If history is any guide, Cheney is going to pay a price for this. These kinds of accidents have a way of sticking with a politician and even if the vice president has indicated that he'll never seek office again, the birdshot episode is likely to be used by comics as a metaphor for a trigger-happy vice president who rushed us in to warand can't shoot straight. These kinds of metaphors aren't usually fair. Gerald Ford was a talented athlete who was a star football player at the University of Michigan and coached at Yale. Still, he was lampooned as a clod because he tripped down a flight of airline stairs in Austria and was filmed falling while skiing in Vail, Colorado. Those images of Ford were the material for send-ups by a rising young comic named Chevy Chase, who was one of Saturday Night Live’s stars. SNL went after Ford so many times that he finally went on the show and kept up the gag by telling Chase he was a "a very funny... suburb." Jimmy Carter was stalked by the "killer rabbit." In 1979, out fishing near his home in Plains, Georgia, Carter's dinghy was besieged by a "swamp rabbit" familiar in those parts. White House Press Secretary Jody Powell told the story to a reporter and it became immortalized in a front-page Washington Post story and became a metaphor for a timid president.
Sometimes the incidents aren't even true. Franklin Roosevelt was pilloried for allegedly spending millions by sending a Navy destroyer to pick up his little dog Fala, a Scottish Terrier, who was rumored to have been accidentally left on one of the Aleutian islands. The President pushed back with humor in his famous Fala speech while talking to the Teamsters Union. Roosevelt said that he and his family expected criticism but that Fala was not used to this. "His Scotch soul was furious."
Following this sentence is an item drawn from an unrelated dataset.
Computed values

Sb3Al2AsN2P2 (space group Cm) was studied in vdW-DF-cx, where its calculated bandgap energy equals 0.00 eV. CuC2N3 (space group Cmcm) (+1% biaxial strain in the (001) plane) was studied in TPSS, where its calculated bandgap energy equals 2.62 eV. Within HSE06, Ru2GeAl (space group P4/mmm) (on the lattice of Ru2GeSn) is found to have a calculated bandgap energy of 0.00 eV. Within HSE06, Cs2RbInF4 (space group P2/m) is found to have a calculated bandgap energy of 4.22 eV. Within DD-RSH-CAM, Ba3SrNb2O9 (space group P-3m1) is found to have a calculated bandgap energy of 5.73 eV. half-Heusler ErPtSb was studied in HSE12 (remark: doubtful), where its calculated bandgap energy equals 0.81 eV. MoSnS4 (space group I-4) was studied in PBEsol+DMFT, where its calculated bandgap energy equals 0.28 eV. Within PBEsol+SOC, Fe3Co2 (space group Fmmm) is found to have a calculated bandgap energy of 0.00 eV.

After he's done sending flowers and apologies to Mr. Whittington, Cheney would do well to get in on the joke before it gets him. The situation in Iraq is too grim to let this metaphor linger. Jon Macks, a former political consultant who is now a writer for NBC's Tonight Show with Jay Leno told TIME by e-mail: "Yeah it’s a 9 out of 10, this is a Tonya Harding type whack on the knee story. I don't know yet what we'll be doing but it's like a drunk airline pilot-story where the plane lands safely-people in danger at end, no one killed."